Problem description: According to the email thread on mirrored devices below, what is the correct and only way to guarantee that the "consistency issue" can never occur?

Thank you for the clarification.

To make sure I fully understand.
An application that requires consistency should use O_DIRECT and
enforce an R/W lock on top of the mirrored device?

Asaf

On Sun, Mar 19, 2023 at 11:55 AM Geoff Back <geoff@demonlair.co.uk> wrote:
>
> Hi Asaf,
>
> Yes, in principle there are all sorts of cases where you can perform a
> read of newly written data that is not yet on the underlying disk and
> hence the possibility of reading the old data following recovery from an
> intervening catastrophic event (such as a crash).  This is a fundamental
> characteristic of write caching and applies with any storage device and
> any write operation where something crashes before the write is complete
> - you can get this with a single disk or SSD without having RAID in the
> mix at all.
>
> The correct and only way to guarantee that you can never have your
> "consistency issue" is to flush the write through to the underlying
> devices before reading.  If you explicitly flush the write operation
> (which will block until all writes are complete on A, B, M) and the
> flush completes successfully, then all reads will be of the new data and
> there is no consistency issue.
>
> Your scenario describes a concern for the higher level code, not in the
> storage system.  If your application needs to be absolutely certain that
> even after a crash you cannot end up reading old data having previously
> read new data then it is the responsibility of the application to flush
> the writes to the storage before executing the read.  You would also
> need to ensure that the application cannot read from the data between
> write and flush; there's several different ways to achieve that
> (O_DIRECT may be helpful).  Alternatively, you might want to look at
> using something other than the disk for your data interchange between
> processes.
>
> Regards,
>
> Geoff.
>
> Geoff Back
> What if we're all just characters in someone's nightmares?
>
> On 19/03/2023 09:13, Asaf Levy wrote:
> > Hi John,
> >
> > Thank you for your quick response, I'll try to elaborate further.
> > What we are trying to understand is if there is a potential race
> > between reads and writes when mirroring 2 devices.
> > This is unrelated to the fact that the write was not acked.
> >
> > The scenario is: let's assume we have a reader R and a writer W and 2
> > MD devices A and B. A and B are managed under a device M which is
> > configured to use A and B as mirrors (RAID 1). Currently, we have some
> > data on A and B, let's call it V1.
> >
> > W issues a write (V2) to the managed device M
> > The driver sends the write both to A and B at the same time.
> > The write to device A (V2) completes
> > R issues a read to M which directs it to A and returns the result (V2).
> > Now the driver and device A fail at the same time before the write
> > ever gets to device B.

Provided data:
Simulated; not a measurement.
{"subject": "Diffusion of one Ru adatom at a B step (with a triangular microfacet), with Co in every third site of its edge, of Ru(0001)", "series": ["Ru adatoms at a B step (with a triangular microfacet) of Ru(0001), with a solute in its edge, in which the solute changes"], "substrate": "The cell has CoRu₁₀₇ and one adatom, in 8.07 × 19.12 Å at 90°, and is 24.6 Å high. It was cut from the hcp crystal (a = 2.691 Å in PBEsol, and r²SCAN+rVV10's c/a of 1.577), with close-packed rows along x, and its lowest 54 atoms are held. The slab is the vicinal (1 0 -1 8) face, whose straight steps have no kinks and lie only four or five rows apart. The added element's arrangement is a chosen model, and wasn't compared with others, such as mixed, clustered or misfitted ones. The clean slab was relaxed in each semilocal method, also from one random shake, which found nothing lower by over 0.02 eV. No other reconstruction was tried, whatever the real face does.", "method": {"PBEsol": "Plane-wave PAW in the DFT code, with a cutoff of 420 eV (the middle of a smooth one), 4 × 2 k-points shifted off Γ, Gaussian smearing of 0.15 eV extrapolated to zero, and a dipole correction. Spin is collinear, with a free moment. Each site and saddle is converged to 0.03 eV/Å on DFT's own forces, and each saddle's DFT curvature along its path is negative or nearly zero, unless a doubt says otherwise. Forces had an SCF tolerance of 1e-6 eV an atom, which is looser than the default. Each energy had the default, and the program's search for lower electronic states. In a magnetic slab that search keeps the order of the slab's moments.", "r²SCAN+rVV10": "Converged in the same way at its own lattice constant (+0.2%), with a cutoff of 510 eV. Its points began at PBEsol's, and it had no search of its own for other sites or paths.", "RPBE": "Converged in the same way at its own lattice constant (+1.6%), with a cutoff of 420 eV. Its points began at PBEsol's, and it had no search of its own for other sites or paths.", "search": "The learned potential PET-OMat-S v1.0.0 and then PET-OMAD-S v1.0.0, corrected to this case's 79 PBEsol points, proposed the structures. From 32 unlike places it found 17 sites and traced 14 paths between sites, and 6 exchanges with one surface atom, of which DFT followed the lowest if it came within about 0.6 eV of the hops. Every energy here is DFT's, but which sites a saddle joins, and the stability of each point in other directions, rest on that corrected potential.", "left_out": "The energies have no zero-point or thermal part, and no spin–orbit coupling. The cell is neutral, and the surface has no defects but those named."}, "known_errors": ["Against 5 measured barriers along steps, r²SCAN+rVV10's median error is 35% (0.27 eV), and against 10 measured Ehrlich–Schwoebel barriers it is 0.15 eV (120% of their mean size), with 0.67 eV the worst. PBEsol's are 39% and 136%, and RPBE's 30% and 95%. Always guessing the median measured value would err by 18% and 0.05 eV (44%), so both miss our marks. It was noticed afterwards that one measured descent probably counts from a trap at the step's brink. Counted so, r²SCAN+rVV10's median error falls to 0.10 eV (85%), which still misses. Real steps have kinks, at which descent can be easier. On flat faces, mostly of metals, r²SCAN+rVV10's barriers have a median error of 28% against 84 measurements, which misses our mark of 20%.", "Against 26 measured adsorption energies of metal atoms, nearly all on metals, r²SCAN+rVV10's median error is 26% (0.53 eV; always guessing the measured median gives 15%), and it binds too strongly in 21. That misses our mark of 10%.", "A harder search from other starts, begun on another potential, was made for 7 random cases of this sort (1 slower one had not ended, and may do worse). It changed none of 27 barriers by over 0.03 eV, and 1 more had a value in only one of the searches. Rearranged structures are only met by chance, and it met one over 0.1 eV below the usual search's lowest in none of those cases.", "In 4 random cases at steps, one more layer with a finer k-mesh and more vacuum changed barriers by a mean of 0.02 eV (4% of their mean size) and at most 0.05 eV, and adsorption energies by a mean of 0.01 eV (1% or less of their mean size) and at most 0.01 eV. Wider terraces weren't tried."], "meanings": "An adsorption energy is from the clean slab and the free atom, and is negative where the atom binds. The terrace's hop runs along the step, between the first and second rows behind the edge's own. A barrier for descending counts from the lowest site at the brink, or from the terrace's if the brink has none. An Ehrlich–Schwoebel barrier is the descent's saddle less that of the terrace's hop. In an exchange the adatom takes the place of an atom of the edge, and pushes it out to the step's foot. Exchange on the terrace and along the foot isn't covered, though on some (100) faces it is the terrace's easier move.", "doubts": ["Some of these results are doubtful; see the notes after them."], "energies_eV": {"barrier for hopping on the terrace": {"PBEsol": 0.678, "r²SCAN+rVV10": 0.596, "RPBE": 0.646}, "barrier for hopping along the step's foot": {"PBEsol": 0.653, "r²SCAN+rVV10": 0.612, "RPBE": 0.546}, "barrier for descending by a hop": {"PBEsol": 0.704, "r²SCAN+rVV10": 0.744,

Answer for the task: Flushing the write through to the underlying devices before reading.